June 27 1994: 117F where I was, at a lake 30 miles north of Tulsa. Record high for the state was set that day at 120F in SE Oklahoma.

 

Feb 10 2011: -27F at my house in the southern Tulsa suburb of Jenks. Record low for the state was set that day at -31F just north of us in Nowata. Nowata was the coldest place on the planet that day.

 

I fact checked myself because this sounds unbelievable, but Oklahoma, no doubt has the most extreme weather differential in the US, if not the world. Floods, droughts, tornados and blizzards are all typical Okie weather, and I love it!!!!

 

Show me another location with a 151 degree high/low temperature differential.

 

New:

I can't find any reports to substantiate, but three or four years ago in the month of July, it was reported (as I remember it) Oklahoma set a national record for the highest daily high/low average for the entire month at some temp in the low 90s. That is high plus low divided by two, then averaged for the month. I remember very high humidity that month too.

 

I am thankful for my swimming pool and big shade trees!

 

 

 

Edited by BUFFALOKIE
Posted

126 degrees in the shade at the bottom of the Grand Canyon, a similar temp in Death Valley and Lake Havasu City also. Coldest without wind chill was -20 degrees at 8000ft in Utah.

Posted (edited)
13 hours ago, Royale with Cheese said:

 

I went to Vegas multiple times a year when I lived in LA.

 

I would eat and drink all day long but would lose weight because of the constant walking in 100+ degree temps.

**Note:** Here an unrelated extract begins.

# Machine-learning estimates for possibly hypothetical materials (not first-principles results)

With ML-r2SCAN meta-GGA, we obtain for ZrMo2 on AlSb(001) an interface energy of 0.49 J/m².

I lose about 10 lbs everytime i go to vegas. 

 

Hottest: 110 (vegas)

 

Coldest: -10 (buffalo)

7 hours ago, The Jerk said:

I remember touching down in Kuwait a little after midnight and it was already 108. By noon that day it got up to 140. 

6 degrees hotter than highest recorded temp, nice! 

Edited by Not at the table Karlos
Posted
6 hours ago, ExiledInIllinois said:

-30°F, Arrowhead of Minnesota, Lutsen Mountains... Near Thunder Bay, Ontario. Sunrise over L Superior skiing SouthEast w/my son... January 2016... This run:

 

 

It was so bad cold-wise... I covered my camera and goggles through the snow gun halfway through.  Would have been doomed at those temps getting pasted with snow.

 

 

Thnx for sharing that, I haven't skied in a few years now but skied about 100 days a year for around 10 years in Utah. First few years I would work on the overnight snowmaking crew for a free pass before the season started, then get laid off when the tourists got to town. We had a blast flying around on snowmobiles all night, sometimes in sub zero temps. I don't think I could do that now. Best part was you got to keep your season pass and then ski everyday and make bank tending bar and waiting tables at night. I really miss it sometimes. 

  • Like (+1) 1
Posted
4 hours ago, The Jerk said:

I remember touching down in Kuwait a little after midnight and it was already 108. By noon that day it got up to 140. 

Sorry. Hottest recorded temperature on Earth was 134 degrees in Death Valley 1913. I do believe it was really freaking hot where you were in Kuwait, not 140 though.

Posted

It was 44degC in Melbourne last Friday. Like an oven door had been left open. 

Hotest was Las Vegas, the temperature listed outside, I think Caesar’s, was 116degF.

Posted
6 hours ago, Turk71 said:

record high temp in Kuwait was 129 in July 2016, second highest temp ever in eastern hemisphere.

 

There were a few days in my time in Saudi and Kuwait that hit the high one hundred teens. Blisteringly hot. That place is hell on earth, no wonder they're all so angry.

 

Coldest? A few years ago, it was like -15 around here. That was pretty darn cold.